The effort to make Paul Ryan a non-threatening, middle-of-the-road politician is apparently underway. Exhibit A is this morning’s Politico offering, “5 keys to understanding Paul Ryan.”

After “years of observing Ryan in action,” Jake Sherman and John Bresnahan have learned that he’s ambitious (“a man in a hurry”), he’s a politician (“virtually all of Ryan’s professional experience is in Washington”), he’s “misunderstood,” he’s “an island” and he tends to vote Republican.

How illuminating! At least four of the five (Ryan’s loner tendencies the exception) describe every last Republican in Washington, and even a few Blue Dog Democrats.

Now, I have not spent as much time observing Paul Ryan in his native habitat, but I’m quite sure another thing that makes him tick, as I alluded to earlier, is a longtime opposition to gay rights. This isn’t something Ryan puts at the top of his resume, of course — it would cut against his image as an intellectual and a wonk — but the evidence is stark.

Via the National Organization for Marriage, here’s a taste of how Paul Ryan feels about gays:

“Voted for a resolution proposing a constitutional amendment that would define marriage as the union between one man and one woman.”

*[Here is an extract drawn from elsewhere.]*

Within DFT (r2SCAN), Mo15 Sr1 (Cmmm) (pair in the middle configuration) (remark: doubtful) is found to have a binding energy Eb of the defect pair (negative for attraction) of 0.107 eV.
K8Au2TeCl5 (Cmmm) (far pair) was studied in DFT (PBEsol) (remark: doubtful), where its binding energy Eb of the defect pair (negative for attraction) equals 0.008 eV.
Within hybrid DFT (HSE06), Cu2 Ga2 In1 Mg7 (I2_12_12_1) (well-separated dopants) (remark: doubtful: it includes the strain energy of another functional's geometry) is found to have a binding energy Eb of the defect pair (negative for attraction) of 0.082 eV.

Voted against repealing Don’t Ask Don’t Tell in 2011.

Voted YES on Constitutionally defining marriage as one-man-one-woman.

Voted YES on Constitutional Amendment banning same-sex marriage.

Supported the marriage amendment in Wisconsin in 2006.

In a crucial way these positions are of a piece with Ryan’s desire to, as Matthew Yglesias put it so well, “ax programs aimed at benefiting poor people.” They reveal a guy who does not hesitate — and is in fact eager — to put a boot on the neck of a large swath of Americans. Isn’t this a “key” to understanding the man?